There may be other variables, both inside the construct and in the subroutine, that are also shared - hr for instance. Two threads may be merrily trying to increment hr at the same time, while another third thread is setting it to zero. Chaos.

Consider adding the DEFAULT(NONE) clause to the parallel directive and then going through each variable that is subsequently flagged in the errors and deciding whether that variable is private or shared and explicitly add the variables to a PRIVATE or SHARED clause. For shared variables make sure that you are not reading and/or writing to the same "storage location" (an element of an array, for instance) without some sort of synchronisation. For private variables, make sure that the variable is being initialised somewhere (say by an explicit assignment statement in the construct or by clauses such as FIRSTPRIVATE). If private variables are referenced after the construct then you may need to think about which thread should provide that value for the variable.
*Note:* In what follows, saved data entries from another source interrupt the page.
hexagonal Y3Au2Ag3(10-10) (#189), 19.1 Å thick | PBEsol | surface energy: 1.45 J/m²
tetragonal ordered AlAs0.5Sb0.5 (#122), gallium dopant on an aluminum site (Ga(Al)), 5% Ga doping | HSE06 | calculated widest band gap in the vicinity of the Fermi level: 1.843 eV | calculated occupied-unoccupied gap: 1.843 eV
tetragonal Hf2RuRh(110) (#123), 4.5 Å thick | vdW-DF3-opt2 | surface energy: 2.01 J/m²
monoclinic InGa5P6 (#6), neutral gallium-site vacancy (V(Ga)) (site 2 of 5), 24-atom supercell, referenced to the pure elements | r²SCAN | ΔEf: 4.65 eV
tetragonal NiAl5 (#140), silicon dopant on an aluminum site (Si(Al)) (10-fold site), 1 out of 40 | PET-MAD-S 1.6 (machine-learned potential) | ΔE_sub: 0.37 eV
tetragonal MnCo4(110) (#87), 3.9 Å thick | r²SCAN | average nearest-neighbour interatomic distance: 2.321 Å | film thickness measured between the outermost atomic centers: 2.635 Å | minimum nearest-neighbour distance: 2.280 Å
tetragonal Y2PdGa7 (#99), neutral interstitial gallium (Ga(i)), 30-atom supercell, referenced to the pure elements | HSE06 (remark: doubtful: it includes the strain energy of another functional's geometry) | ΔEf: 2.90 eV
triclinic Mo2RuSe4 (#2), tellurium dopant on a selenium site (Te(Se)) (site 4 of 4), 1 out of 16 | PET-MAD-S 1.6 (machine-learned potential) | ΔE_sub: 0.58 eV
orthorhombic SrAg2SnS4 (#23) | PBEsol | formation enthalpy: -0.74 eV/atom
monoclinic IrPTe(001) (#14), 12.1 Å thick | N12-SX | calculated direct gap Eg,dir: 0.760 eV
orthorhombic Sn2Se3(010) (#62), 8.0 Å thick | r²SCAN | average nearest-neighbour interatomic distance: 2.573 Å | film thickness measured between the outermost atomic centers: 7.883 Å | minimum nearest-neighbour distance: 2.495 Å
trigonal Mg3IrZn8 (#156), silver dopant on a magnesium site (Ag(Mg)) (next to 4 Mg and 12 Zn), 1 out of 9 | r²SCAN | mean density of states in a window of roughly ±0.4 eV centred on EF: 0.232 states/eV per atom
orthorhombic MgIn3Sn2(010) (#65), 7.1 Å thick | HSE06 (remark: doubtful) | mean density of states in a window of roughly ±0.2 eV centred on EF: 0.485 states/eV per atom
HP2-SiS2 (#14), copper dopant on a silicon site (Cu(Si)) (site 2 of 3), 1 out of 12 | HSE06 (remark: doubtful: the moment doesn't fit the electron count, so bands are partly filled on this k-mesh) | calculated widest band gap in the vicinity of the Fermi level: 2.426 eV | calculated occupied-unoccupied gap: 0.000 eV | total magnetization of the cell: 0.500 Bohr magnetons | largest local spin magnetic moment μ_spin: 0.125 Bohr magnetons
orthorhombic Bi2OS2 (#72), antimony dopant on a bismuth site (Sb(Bi)), 1 out of 12 | DD-PBE0 | calculated widest band gap in the vicinity of the Fermi level: 2.075 eV | calculated occupied-unoccupied gap: 2.075 eV [experiment: Bi2OS2 (P4/nmm): optical gap = 0.99 eV (from a Tauc plot that assumes a direct transition, at an unstated temperature, by diffuse reflectance, on a powder)]
Pt3Pd (P63/mmc) | PBEsol | formation enthalpy: 0.03 eV/atom
rhombohedral FeNi6(11-20) (#148), 9.8 Å thick | PBEsol | calculated energy gap: 0.00 eV
L12 Pt3In(311), 6.0 Å thick | SG4 (remark: doubtful: it includes the strain energy of another functional's geometry) | surface energy: 1.97 J/m²
Sr2PtZn7 (P-4m2), neutral Zn vacancy (site 5 of 5), 30-atom cell | HSE06 | mean density of states in a window of roughly ±0.4 eV centred on EF: 0.377 states/eV per atom
GdPdIn (P-62m), (10-10) surface, 13.1 Å film | PBEsol | mean density of states in a window of roughly ±0.2 eV centred on EF: 0.951 states/eV per atom | spin polarization near the Fermi level: -18.10 % | largest local spin magnetic moment μ_spin: 7.016 Bohr magnetons
orthorhombic GaSBr (#31) | SCAN | calculated direct gap Eg,dir: 2.620 eV
trigonal RhCu2(0001) (#164), 6.3 Å thick | BLYP | E_vac − EF: 4.72 eV
tetragonal La5Ag3 (#123), strontium dopant on a lanthanum site (Sr(La)) (next to 8 Ag and 6 La), 1 out of 20 | HSE06 | mean density of states in a window of roughly ±0.4 eV centred on EF: 0.951 states/eV per atom
monoclinic CaMg11Pd (#12), cadmium dopant on a magnesium site (Cd(Mg)) (next to 10 Mg), 4.55% Cd doping | SOGGA | mean density of states in a window of roughly ±0.4 eV centred on EF: 0.475 states/eV per atom
LuSn2, slab model of the (001) surface, ~8 Å thick, outermost Lu replaced by Y | HSE12s (remark: doubtful) | mean density of states in a window of roughly ±0.2 eV centred on EF: 0.401 states/eV per atom
monoclinic La3InSn3(100) (#12), 11.4 Å thick | HSE06 | calculated energy gap: 0.00 eV
tetragonal Mg5RhCu4 (#123), neutral copper-site vacancy (V(Cu)) (14-fold site), 40-atom supercell, referenced to the pure elements | HSE06 (remark: doubtful: it includes the strain energy of another functional's geometry) | ΔEf: 0.55 eV
orthorhombic ZrTi2WN2 (#38) | PET-OMAD-S (machine-learned potential) | bulk modulus K: 222 GPa
orthorhombic La3ScO6 (#38) | r²SCAN | mean atomic volume: 15.7 Å^3/atom
Ca2H3Br (P-3m1), neutral Ca interstitial, 54-atom cell, from the pure elements | HSE06 | ΔEf: 5.16 eV
monoclinic AuI (#12), two-dimensional structure, 1 monolayer | sX-LDA | ionization energy: 6.07 eV
cubic CrIr3 (#221) | PBEsol | largest local spin magnetic moment μ_spin: 1.584 Bohr magnetons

Then go through all the procedures references inside the parallel construct and do the same checks for variables that are implicitly shared (variables from common blocks or modules, saved variables, etc). If you need to make them threadprivate, then also consider how they are initialised.

jimdempseyatthecove · ‎09-29-2010

Read IanH's notes about shared/private/DEFAULT(NONE) and fixup any oversights.

If nothing shows up, then threads may be doing redundant work.
If a walk through of your code does not expose the redundancy (usually due to thinking serialy when performing walk through) then I suggest adding sanity checking code (conditionally complied).

Example:
Add an array of integers that shadow the work being done, initialize to 0, then in your compute function incriment the shadow array each time you do work (should only occure once). At end of parallel region, assert that all elements of the shadow array == 1. Note, to be technically correct you will have to use a

!$OMP ATOMIC
sanity(i) = sanity(i) + 1
if(sanity(i) .ne. 1) call HaveBug()

The atomic may add overhead and hide the error. If the problem cures itself when adding the sanity check, then you may have a race condition that is hidden by the ATOMIC. IanH gave some hints as to track down this condition.

Jim Dempsey